TASK TO COMPLETE:
In the listing below, find the line containing "pure, 99.94%, 293" and the line containing "Type IIa, electrically". Repeat exactly those two lines and every line between them, nothing more.

DATA EXCERPTS:
Experimental results

Measurements on GaP (423 K) yield a linear thermal expansion coefficient of 4.6 10⁻⁶/K.
Measurements on Dy (along a, 400 K) yield a linear thermal expansion coefficient of 5.7 10⁻⁶/K.
By experiment, one obtains for Al2O3 (R-3c, sapphire, along c, 300 K) a linear thermal expansion coefficient of 5 10⁻⁶/K.
By experiment, one obtains for Mg1.38Fe0.62SiO4 (olivine, mean over high-temperature range, along b) a linear thermal expansion coefficient of 9.6 10⁻⁶/K.
Measurements on Mg yield a linear thermal expansion coefficient of 26.3 10⁻⁶/K.
By experiment, one obtains for YAlO3 (orthorhombic perovskite, along a) a linear thermal expansion coefficient of 4.2 10⁻⁶/K.
Measurements on Th (393 K) yield a linear thermal expansion coefficient of 11.2 10⁻⁶/K.
By experiment, one obtains for TiC (298 to 1123 K) a linear thermal expansion coefficient of 7.6 10⁻⁶/K.
By experiment, one obtains for Cu0.92Sn0.08 (771 K) a linear thermal expansion coefficient of 20.63 10⁻⁶/K.
Measurements on Be17Hf2 (β, provisional smoothed values, 10% uncertainty, 600 K) yield a linear thermal expansion coefficient of 13.6 10⁻⁶/K.
Measurements on K (bcc, 294 K) yield a linear thermal expansion coefficient of 82.8 10⁻⁶/K.
By experiment, one obtains for Al2TiO5 (pseudobrookite, along b) a linear thermal expansion coefficient of 19 10⁻⁶/K.
Measurements on BaSnO3 (ceramic, 95% dense, 300 to 1773 K) yield a linear thermal expansion coefficient of 9.3 10⁻⁶/K.
By experiment, one obtains for BaCe0.8Y0.2O3 (perovskite, oxygen-deficient (O3-delta), in vacuum, 373 to 1123 K) a linear thermal expansion coefficient of 9.94 10⁻⁶/K.
Measurements on Si3N4 (ceramic, porous ceramic, 298 to 1273 K) yield a linear thermal expansion coefficient of 3 10⁻⁶/K.
Measurements on BN (P63mc, w-BN (wurtzite), along a, 573 K) yield a linear thermal expansion coefficient of 2 10⁻⁶/K.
| Compound | $E_g$ (eV) |
|---|---|
| PdPS | 1.4 |
| ZrS3 | 2.1 |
CaMoO4 (I41/a, at 600 nm, along c) was studied experimentally, and its refractive index equals 1.9983.
Al0.411Ga0.589As (F-43m, at 825 nm, 293 K) was studied experimentally, and its refractive index equals 3.331.
As measured, KCl (Fm-3m, at 1768 nm, 293 K) is found to have a refractive index of 1.4757.
As measured, MnCl2(H2O)2 (C2/m, at 589 nm, least principal value) is found to have a refractive index of 1.583.
Al2O3 (R-3c, at 1014 nm, in the basal plane, 293 K) was studied experimentally, and its refractive index equals 1.7555.
As measured, SrB2O4 (Pbcn, powder, at 589 nm, middle principal value) is found to have a refractive index of 1.65.
As measured, Cu2SO5 (C2/m, at 589 nm, greatest principal value) is found to have a refractive index of 1.88.
As measured, KTa0.61Nb0.39O3 (Pm-3m, at 633 nm) is found to have a refractive index of 2.2717.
## Bi2Ca3
Measured results
formation enthalpy: -528 kJ/mol

## Cu3As (298.15 K)
Measured results
formation enthalpy: -12 kJ/mol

Values from experiment

Experiment gives RuGa2 (thermal gap) a band gap of 0.4 eV.

Experiments find that ZnO (bulk material) has a band gap of 3.4 eV.

Experiments find that C (diamond, CVD diamond) has a band gap of 5.4 eV.

Experiment gives Bi2O2NCN (I4/mmm, tetragonal, anti-ThCr2Si2 type, indirect) a band gap of 1.8 eV.

Experiments find that PbSe (Fm-3m, rock-salt, direct, 4 K) has a band gap of 0.1 eV.

Experiments find that InSb (0 K) has a band gap of 0.2 eV.

Experiments find that Cu3ScS3 (P-3, trigonal, thermal gap from conductivity, conductivity) has a band gap of 1.9 eV.

Experiments find that Ag2In2SiSe2.94S3.06 (monoclinic) has a band gap of 2.1 eV.

Experiment gives Ga0.35In0.65P a band gap of 1.7 eV.

Experiment gives PbSe (direct) a band gap of 0.3 eV.

Experiments find that Si (indirect, 0 K) has a band gap of 1.2 eV.

Experiment gives BaTa2O6 (tetragonal) a band gap of 3.8 eV.

Experiment gives CoAsS (cobaltite, 298 K) a band gap of 0.6 eV.

Experiments find that Sb2S3 (film, solar cell absorber, rounded value) has a band gap of 1.7 eV.

Experiment gives Cu3SbS3 (approximate value) a band gap of 1.8 eV.

Experiments find that CdSe (direct, 298 K) has a band gap of 1.7 eV.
Experimental results

By experiment, one obtains for Zn (single-crystal modulus for specimen axis along the given direction, along 41.8 deg from c) a shear modulus of 27.26 GPa.
Measurements on Al2SiO4F2 (topaz, T12, axes 1 and 2, along ab) yield a shear modulus of 131 GPa.
By experiment, one obtains for Ag (averaged experimental value referred to 0 K, 0 K) a shear modulus of 31.09 GPa.
Measurements on Cu (fcc, annealed, 293 K) yield a shear modulus of 44 GPa.
By experiment, one obtains for Al (polycrystal) a shear modulus of 26.9 GPa.
By experiment, one obtains for Fe (polycrystal, electrolytic iron, annealed, 298 K) a shear modulus of 80.41 GPa.
By experiment, one obtains for Au (typical value) a shear modulus of 28 GPa.
By experiment, one obtains for Bi12GeO20 (cubic, Hill average of single-crystal constants, adiabatic, 295 K) a shear modulus of 34.95 GPa.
The bandgap is 0 eV for Bi₂K and 3.79 eV for K0.8Ti1.73Li0.27O4.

Reported measurements

In2Se3 (α, 298.15 K) | measured | heat capacity 121.1 J/(mol K)
MnSO4 (298 K) | measured | heat capacity 100.42 J/(mol K)
Pb (moderate temperatures, up to 400 F) | measured | heat capacity 26 J/(mol K)
Y2.7Yb0.3Ga5O12 (Ia-3d, garnet, 10 at% Yb) | measured | heat capacity 358 J/(mol K)
Zr (293 K) | measured | heat capacity 25.4 J/(mol K)
CuO (298 K) | measured | heat capacity 44 J/(mol K)
Y (P63/mmc, hcp, 293 K) | measured | heat capacity 26.4 J/(mol K)
Nb (standard conditions) | measured | heat capacity 24.6 J/(mol K)
Rh (fcc, 298 K) | measured | heat capacity 24.7 J/(mol K)
CaF2 | measured | heat capacity 66.6 J/(mol K)
Tl2Se (298.15 K) | measured | heat capacity 82.2 J/(mol K)
CaCl2(H2O)6 (solid) | measured | heat capacity 319 J/(mol K)
Na2MoO4 (296.35 K) | measured | heat capacity 141.5 J/(mol K)
Na (273 K) | measured | heat capacity 28.39 J/(mol K)
Ti (298 K) | measured | heat capacity 25 J/(mol K)
Mg (cph, 273 to 373 K) | measured | heat capacity 25.03 J/(mol K)
ZrB2 (298 K) | measured | heat capacity 48.6 J/(mol K)
Si | measured | heat capacity 18.77 J/(mol K)
As (gray, 298 K) | measured | heat capacity 24.6 J/(mol K)
CsI (298 K) | measured | heat capacity 51.9 J/(mol K)
CaSO4(H2O)2 (gypsum, mean over 32-212 F, 273 to 373 K) | measured | heat capacity 186 J/(mol K)
V2O5 (298 K) | measured | heat capacity 128 J/(mol K)
Zn (hcp, 300 K) | measured | heat capacity 25.4 J/(mol K)
ZnSO4(H2O) | measured | heat capacity 145.19 J/(mol K)
KCl (Fm-3m, NaCl structure, zero-pressure intercept of linear fit, 298 K) | measured | heat capacity 50.6 J/(mol K)
Hf | measured | heat capacity 25.74 J/(mol K)
Yb (298.15 K) | measured | heat capacity 26.74 J/(mol K)
Fe0.879Si0.121 (polycrystal, rapidly quenched, Fe-6.5 wt% Si, 304 K) | measured | heat capacity 28.1 J/(mol K)
ZrW2O8 (P213, α, 298.15 K) | measured | heat capacity 207.01 J/(mol K)
Si (at about 50 C, 323 K) | measured | heat capacity 21.2 J/(mol K)
Ce (mean over the temperature range, 273 to 373 K) | measured | heat capacity 26.3 J/(mol K)
Fe (mean over range, 273 to 373 K) | measured | heat capacity 25.1 J/(mol K)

Measured properties

Experiments find that K2LiPdF6 (Fm-3m, powder) has a unit cell of a = 8.15 Å. Experiment gives TbTl3 (Pm-3m) a unit cell of a = 4.68 Å, 25.7 Å³ per atom. Experiment gives SrIrO3 (Pnma) a unit cell of c = 5.6 Å. Experiments find that LiAl (Fd-3m, 300 K) has a unit cell of a = 6.37 Å. Experiment gives BPd3 (Pnma) a unit cell of a = 5.46 Å, b = 7.56 Å, c = 4.84 Å, 12.5 Å³ per atom. Experiment gives Bi2Ir2O7 (Fd-3m, cubic pyrochlore, 90 K) a unit cell of a = 10.31 Å. Experiment gives Ba5As3ClO12 (P63/m, 298 K) a unit cell of a = 10.56 Å, c = 7.74 Å, 17.8 Å³ per atom. Experiments find that Cs2NaYbF6 (Fm-3m) has a unit cell of a = 9.02 Å. Experiment gives C3H6O4N (P-1, 120 K) a unit cell of 9.0 Å³ per atom. Experiment gives GaTe (P63/mmc, film) a unit cell of a = 4.05 Å. Experiment gives C2H5O2N (P21/c, 288 K) a unit cell of 7.7 Å³ per atom. Experiments find that MgS (Fm-3m, powder, 298 K) has a unit cell of a = 5.2 Å.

Experimental results

composition, source, thermal conductivity [W/(cm K)]
"Ti0.02Mg0.75Fe0.41Al1.85O4 (Fd-3m, spinel, 195.8 K)", experimental, 0.044
"C (Fd-3m, diamond, type I, 150 K)", experimental, 19.5
"Sn (I41/amd, polycrystal, β (white tin), 273.2 K)", experimental, 0.682
Ni (90 K), experimental, 1.72
"Ni (very pure, 99.94%, 293 K)", experimental, 0.92
"Ga0.875In0.125Sb (polycrystal, 300 K)", experimental, 0.08
"Ge (doped, resistivity 0.0010 ohm cm)", experimental, 0.636
"Pb (high-purity specimen, 300 K)", experimental, 0.353
Cu, experimental, 3.74
"CdS (P63mc, wurtzite, 300 K)", experimental, 0.2
Mo (1273 K), experimental, 0.986
"Al2O3 (α, 1873 K)", experimental, 0.056
"Ge (high purity, 100 K)", experimental, 2.25
InP (solid near its melting point), experimental, 0.09
"Cu2O (fused from sintered pieces in oxygen, 168 K)", experimental, 0.0755
"Tl2SnTe5 (lattice part, 298 K)", experimental, 0.004
Tl (373 K), experimental, 0.45
"C (Fd-3m, diamond, synthetic type IIA, 4.54% C13, 298 K)", experimental, 14.1
TiC (1873 K), experimental, 0.47
KCl (302.4 K), experimental, 0.0662
"U (orthorhombic, 670 K)", experimental, 0.35
RbBr (lattice part), experimental, 0.04
"Ce (polycrystal, provisional value, 373.2 K)", experimental, 0.128
"Hf (polycrystal, 373.2 K)", experimental, 0.224
"H2O (P63/mmc, ice Ih, 193.15 K)", experimental, 0.033
"MgAl7O11.5 (Fd-3m, spinel, 190.52 K)", experimental, 0.204
"C (Fd-3m, diamond, Type IIa, electrically insulating, 300 K)", experimental, 20
"GaN (film, 8e+18 carriers per cm³, n-type, HVPE film on sapphire (0001), 300 K)", experimental, 0.8
"Dy (hexagonal, 298 K)", experimental, 0.11
"HfO2 (sample purity and density not reported, 373.2 K)", experimental, 0.0167
Bi2S3, experimental, 0.021
"Al (soft, 293 K)", experimental, 2.23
cadmium silicon diphosphide
Band gap: 2.2 eV

thallium tetrathiophosphate
Band gap: 2.2 eV

nickel orthophosphate
Band gap: 4.74 eV

palladium phosphide sulfide (PdPS)
Band gap: 1.4 eV

CaCd2P2
Band gap: 1.58 eV

NaB3P2S10
Band gap: 3.42 eV

SrCd2P2
Band gap: 1.29 eV

BaSn(PO4)2
Band gap: 3.65 eV

thorium(IV) phosphide
Band gap: 0.43 eV

Cs6Sn2Se4(PSe5)2
Band gap: 2.09 eV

Experimental results

According to lab measurements, Ni (sublimation enthalpy to atoms) has a cohesive energy of 430.1 kJ/mol.
In the laboratory, Ba (enthalpy of atomization at 298 K, from standard state, 298 K) shows a cohesive energy of 177.8 kJ/mol.
According to lab measurements, Mg (standard enthalpy of atomization at 298 K, 298 K) has a cohesive energy of 148 kJ/mol.
According to lab measurements, Tc (enthalpy of atomization at 298 K, 298 K) has a cohesive energy of 648 kJ/mol.
In the laboratory, Mo (bcc, sublimation enthalpy at 25 C, 298 K) shows a cohesive energy of 664.5 kJ/mol.
In the laboratory, Eu (enthalpy of formation of monatomic gas) shows a cohesive energy of 178 kJ/mol.
According to lab measurements, Np (0 K) has a cohesive energy of 456 kJ/mol.
In the laboratory, Fe (atomisation enthalpy at 298 K, 298 K) shows a cohesive energy of 418 kJ/mol.
In the laboratory, Cd (standard enthalpy of atomisation at 298.15 K, 298 K) shows a cohesive energy of 112 kJ/mol.
In the laboratory, Rh (fcc, standard enthalpy of atomization at 298 K, 298 K) shows a cohesive energy of 557.3 kJ/mol.
According to lab measurements, Tc (enthalpy of atomisation, 298 K) has a cohesive energy of 649 kJ/mol.
According to lab measurements, Nb (enthalpy of atomisation) has a cohesive energy of 721.3 kJ/mol.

{"formula": "Al (film, at 750 nm, freshly evaporated mirror coating)", "source": "measured", "reflectance [%]": 88}
{"formula": "Ta (at 650 nm, polished surface, 293 K)", "source": "measured", "reflectance [%]": 50}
Experimental results

Researchers measured Mg3Al2(SiO4)3 (garnet, 298 K) and found that its density is 3.6 g/cm³. When K8Si46 (Pm-3n) is measured, the density is 2.4 g/cm³. Researchers measured AcBr3 (printed as specific gravity) and found that its density is 5.8 g/cm³. When ZrBe5 is measured, the density is 3.6 g/cm³. Researchers measured Th(OH)3(NO3)(H2O)1.5 (precipitated phase, composition by chemical analysis) and found that its density is 3.4 g/cm³. When Ba1.04Cs0.24Ga2.32Ti5.68O16 (ceramic, hollandite, X-ray density, nominal composition) is measured, the density is 4.7 g/cm³. Researchers measured SiO2 (γ-tridymite (orthorhombic), 293 K) and found that its density is 2.3 g/cm³. When Na0.76Ca0.24Al1.24Si2.76O8 (plagioclase) is measured, the density is 2.6 g/cm³. Researchers measured ReBr3 and found that its density is 6.1 g/cm³. Researchers measured K4Ge4Se10 (monoclinic, first modification, directly measured density) and found that its density is 3.6 g/cm³. Researchers measured SrZnSnS4 (orthorhombic, calculated from X-ray cell) and found that its density is 3.9 g/cm³. Researchers measured BS2 (298 K) and found that its density is 1.6 g/cm³.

The bandgap in zinc diiodide amounts to 4.75 eV. What is the bandgap of Zn2NCl? It is 3.21 eV. ZnAg is a metal, with no bandgap. It takes about 4.07 eV to lift an electron across the bandgap of Li2ZnGeS4. The conduction band of zinc gallium selenide lies 2.2 eV above its valence band. Zn3WN4 possesses a bandgap of around 4.0 eV.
Ne (cubic) | experimental | melting point 24.6 K
Tl3AsSe3 | experimental | melting point 584 K
Nb2Be19 (hexagonal, melting or decomposition, not distinguished) | experimental | melting point 1978 K
YLiF4 (I41/a, Nd-doped laser crystal) | experimental | melting point 1103 K
CoO | experimental | melting point 2070 K
PuCl3 | experimental | melting point 1040 K
Sn (ITS-90 freezing point at 1 atm) | experimental | melting point 505.08 K
Sb2S3 (orthorhombic) | experimental | melting point 833 K
BaF2 | experimental | melting point 1618 K
LuB12 (incongruent) | experimental | melting point 2443 K
Ta4ZrC5 | experimental | melting point 4205 K
Zn3(PO4)2 (congruent) | experimental | melting point 1333 K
The band gap is 1.08 eV for PbIn6Te10, 1.48 eV for Pb3Se2Br2, 2.67 eV for PbSbO2Br, 1.59 eV for Pb19As26S58, 2.72 eV for CsPbBr0.9Cl2.1, 0 eV for PbS3Ta, 1.33 eV for CuPbAsS3, 1.75 eV for Sr2PbO4, 5.2 eV for PbClF and 2.33 eV for Pb3.0SBr2.6I1.5.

Laboratory data

[experimental] Ta33.5Nb33.5Sc7.37Mo3.63Zr11Ti11 (Im-3m, bcc, arc-melted, nominal composition): superconducting temperature = 7.5 K
[experimental] Er0.4Ho0.6Rh4B4: superconducting temperature = 6.7 K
Al1.002Fe0.003HO2 (Pnma, along b, 298 to 713 K) by measurement -> linear thermal expansion coefficient 8.5 10⁻⁶/K
Tm (P63/mmc, in the basal plane, 295 K) by measurement -> linear thermal expansion coefficient 8.8 10⁻⁶/K
Be2PN3 (Cmc21, powder, along a, 323 to 1173 K) by measurement -> linear thermal expansion coefficient 7.6 10⁻⁶/K
CrBO3 (R-3c, powder, 295 to 903 K) by measurement -> linear thermal expansion coefficient 6 10⁻⁶/K
BaRuO3 (P63/mmc, 6-layer polytype, powder, along c, 323 to 873 K) by measurement -> linear thermal expansion coefficient 12.3 10⁻⁶/K
MnO2 (P42/mnm, powder, along c, 298 to 673 K) by measurement -> linear thermal expansion coefficient 7 10⁻⁶/K
Sr (Fm-3m, 298 K) by measurement -> linear thermal expansion coefficient 22.5 10⁻⁶/K
Na3NpO4 (Fmmm, powder, along b, 298 to 973 K) by measurement -> linear thermal expansion coefficient 34.3 10⁻⁶/K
## Ti3GeC2 (P63/mmc, powder): Approximate pressure at which a shear-induced structural transformation (alpha to beta Ti3GeC2) begins under non-hydrostatic compression (not biaxial strain); it is not seen up to 51 GPa under quasi-hydrostatic loading
Measured results
value: 26.6 GPa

- ScI3 (R-3, FeCl3 type, 298 K): standard entropy (measured) 197.5 J/(mol K)
- MgO (298.15 K): standard entropy (measured) 26.924 J/(mol K)
- UB4 (tetragonal, 298 K): standard entropy (measured) 71.1 J/(mol K)
- Na2CO3(H2O)10 (monoclinic, 298 K): standard entropy (measured) 565 J/(mol K)
- ZnCO3 (298 K): standard entropy (measured) 82.4 J/(mol K)
- Ho (298 K): standard entropy (measured) 75 J/(mol K)
- NH4H2AsO4 (298.15 K): standard entropy (measured) 172 J/(mol K)
- Th (α, 298.15 K): standard entropy (measured) 51.8 J/(mol K)
- InCl3 (monoclinic, 298 K): standard entropy (measured) 141 J/(mol K)
- Sn (298 K): standard entropy (measured) 51.55 J/(mol K)
- TiO2 (298 K): standard entropy (measured) 49.9 J/(mol K)
- NiWO4 (monoclinic, 298 K): standard entropy (measured) 118 J/(mol K)
- ThS2 (orthorhombic, 298 K): standard entropy (measured) 96.2 J/(mol K)
- AsI3 (298 K): standard entropy (measured) 213.1 J/(mol K)
- CoSO4 (298 K): standard entropy (measured) 117.4 J/(mol K)
- YCl3 (monoclinic): standard entropy (measured) 138 J/(mol K)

Measured properties

compound	Néel temperature (experimental) [K]
CsMnCl3(H2O)2	4.89
CrN (lambda peak)	281.7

Values from experiment

NbN (fcc, 298 K) was studied experimentally, and its unit cell equals a = 4.39 Å.
MgZnTiO4 (Fd-3m, powder, spinel) was studied experimentally, and its unit cell equals a = 8.44 Å.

In the laboratory, Fe (α, along [111], 293 K) shows a longitudinal speed of sound of 6.5 km/s.
According to lab measurements, Na0.47Ca0.53Al1.53Si2.47O8 (plagioclase, along [100]) has a longitudinal speed of sound of 6.1 km/s.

[measured] Na3VF6 (P21/c): unit cell = a = 5.51 Å, b = 5.725 Å
[measured] RbReO4 (I41/a, powder): unit cell = a = 5.833 Å, c = 13.258 Å
[measured] Ti1.96V0.04O3 (R-3c): unit cell = a = 5.142 Å, c = 13.686 Å
[measured] SrV4O9 (P4/n): unit cell = a = 8.379 Å, c = 5.259 Å, 13.19 Å³ per atom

{"formula": "InS", "source": "lab-measured", "formation enthalpy [kJ/mol]": -138}
{"formula": "NH4I (Fm-3m, rock-salt (B1), 298 K)", "source": "lab-measured", "formation enthalpy [kJ/mol]": -202.1}
{"formula": "NaAlO2 (298 K)", "source": "lab-measured", "formation enthalpy [kJ/mol]": -1137.3}
{"formula": "Cs2SeO4 (orthorhombic)", "source": "lab-measured", "formation enthalpy [kJ/mol]": -1136}
{"formula": "Sc2O3 (cubic, 298 K)", "source": "lab-measured", "formation enthalpy [kJ/mol]": -1908}
{"formula": "Ba3NpO6 (298 K)", "source": "lab-measured", "formation enthalpy [kJ/mol]": -3085.6}
{"formula": "NaClO4(H2O) (298 K)", "source": "lab-measured", "formation enthalpy [kJ/mol]": -678}
{"formula": "Au3Cu (298 K)", "source": "lab-measured", "formation enthalpy [kJ/mol]": -16.1}
{"formula": "BeO (alpha, 298.15 K)", "source": "lab-measured", "formation enthalpy [kJ/mol]": -608.35}
{"formula": "PbO2 (298 K)", "source": "lab-measured", "formation enthalpy [kJ/mol]": -270.06}
{"formula": "Ca3V2O8 (298 K)", "source": "lab-measured", "formation enthalpy [kJ/mol]": -3777.9}
{"formula": "TiBr2 (trigonal, 298 K)", "source": "lab-measured", "formation enthalpy [kJ/mol]": -405.4}
{"formula": "ZrB2 (hexagonal, 298 K)", "source": "lab-measured", "formation enthalpy [kJ/mol]": -305.4}
{"formula": "InAs", "source": "lab-measured", "formation enthalpy [kJ/mol]": -57.8}
{"formula": "Sm2(SeO4)3(H2O)8 (powder, 298.15 K)", "source": "lab-measured", "formation enthalpy [kJ/mol]": -5395}
{"formula": "Ni3S2 (heazlewoodite, 298.15 K)", "source": "lab-measured", "formation enthalpy [kJ/mol]": -216.3}
{"formula": "NpBr3 (298 K)", "source": "lab-measured", "formation enthalpy [kJ/mol]": -730.2}
{"formula": "N2H5NO3 (solid, 298 K)", "source": "lab-measured", "formation enthalpy [kJ/mol]": -247}
{"formula": "KAlSi2O6 (leucite, 298 K)", "source": "lab-measured", "formation enthalpy [kJ/mol]": -3029.2}
{"formula": "SiC (α (hexagonal), 298 K)", "source": "lab-measured", "formation enthalpy [kJ/mol]": -71.6}
{"formula": "UO2F2(H2O)3 (derived from measured dehydration enthalpy, 298.15 K)", "source": "lab-measured", "formation enthalpy [kJ/mol]": -2534.4}
{"formula": "ZrF3", "source": "lab-measured", "formation enthalpy [kJ/mol]": -1442}
{"formula": "B4C (rhombohedral, 298 K)", "source": "lab-measured", "formation enthalpy [kJ/mol]": -71.5}
{"formula": "NiO (Fm-3m, rocksalt, 298 K)", "source": "lab-measured", "formation enthalpy [kJ/mol]": -239.7}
Table 1. Forbidden gap of some solids
Material	Eg (eV)
BiB2O4F	4.43
AgIO4	1.69
Sr2ZnSn2OS6	3.52
ScV0.4P0.6O4	3.61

Task: give the experimental result for Na0.62WO3 (P4/mbm, tetragonal perovskite C4/mmb, singly tilted, to doubly tilted tetragonal I4/mmm, reversible).
Answer: transition pressure 1.8 GPa

Q: What transition pressure has been measured for TlS (I4/mcm, TlSe type, onset of instability of phase I, which persists metastably above)?
A: 5 GPa.

Task: give the experimental result for Sb2O3 (Fd-3m, cubic Sb4O6, first-order transition, Ne medium).
Answer: transition pressure 25 GPa

Q: What transition pressure has been measured for SiO2 (P42/mnm, stishovite, to CaCl2-type structure, second-order, approximate)?
A: 50 GPa.

Q: What transition pressure has been measured for LaBi (face-centered cubic, to primitive tetragonal)?
A: 11 GPa.

Q: What transition pressure has been measured for KHSO4 (III, to II, 405.8 K)?
A: 0.1961 GPa.

Task: give the experimental result for FeS (Pnma, MnP type, to monoclinic structure (P2_1/a), 298 K).
Answer: transition pressure 6.5 GPa

Q: What transition pressure has been measured for C60 (monomeric C60, to dimerized C60, approximate, 298 K)?
A: 3.2 GPa.

Q: What transition pressure has been measured for Fe7S8 (pyrrhotite, ferrimagnetic to paramagnetic, hydrostatic, approximate)?
A: 2.8 GPa.

Q: What transition pressure has been measured for Bi (first of three listed transitions, pressure calibration point)?
A: 2.55 GPa.

Task: give the experimental result for CaB2(SiO4)2 (Pnma, danburite, to danburite-II with five-coordinated Si, approximate, on compression).
Answer: transition pressure 23 GPa

Task: give the experimental result for Xe (complex hcp intermediate, to hcp, approximate value).
Answer: transition pressure 75 GPa

Q: What transition pressure has been measured for Pm (c (cubic close-packed), to hR24)?
A: 18 GPa.

Task: give the experimental result for GaN (P63mc, wurtzite, to rock-salt).
Answer: transition pressure 52.2 GPa

Task: give the experimental result for ZnTe (powder, high-pressure phase I, to high-pressure phase II, on compression, midpoint of resistance drop, 298 K).
Answer: transition pressure 12 GPa

Task: give the experimental result for Ba (upper transition, not from the ambient phase, 298 K).
Answer: transition pressure 12.3 GPa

WRITTEN SOLUTION:
"Ni (very pure, 99.94%, 293 K)", experimental, 0.92
"Ga0.875In0.125Sb (polycrystal, 300 K)", experimental, 0.08
"Ge (doped, resistivity 0.0010 ohm cm)", experimental, 0.636
"Pb (high-purity specimen, 300 K)", experimental, 0.353
Cu, experimental, 3.74
"CdS (P63mc, wurtzite, 300 K)", experimental, 0.2
Mo (1273 K), experimental, 0.986
"Al2O3 (α, 1873 K)", experimental, 0.056
"Ge (high purity, 100 K)", experimental, 2.25
InP (solid near its melting point), experimental, 0.09
"Cu2O (fused from sintered pieces in oxygen, 168 K)", experimental, 0.0755
"Tl2SnTe5 (lattice part, 298 K)", experimental, 0.004
Tl (373 K), experimental, 0.45
"C (Fd-3m, diamond, synthetic type IIA, 4.54% C13, 298 K)", experimental, 14.1
TiC (1873 K), experimental, 0.47
KCl (302.4 K), experimental, 0.0662
"U (orthorhombic, 670 K)", experimental, 0.35
RbBr (lattice part), experimental, 0.04
"Ce (polycrystal, provisional value, 373.2 K)", experimental, 0.128
"Hf (polycrystal, 373.2 K)", experimental, 0.224
"H2O (P63/mmc, ice Ih, 193.15 K)", experimental, 0.033
"MgAl7O11.5 (Fd-3m, spinel, 190.52 K)", experimental, 0.204
"C (Fd-3m, diamond, Type IIa, electrically insulating, 300 K)", experimental, 20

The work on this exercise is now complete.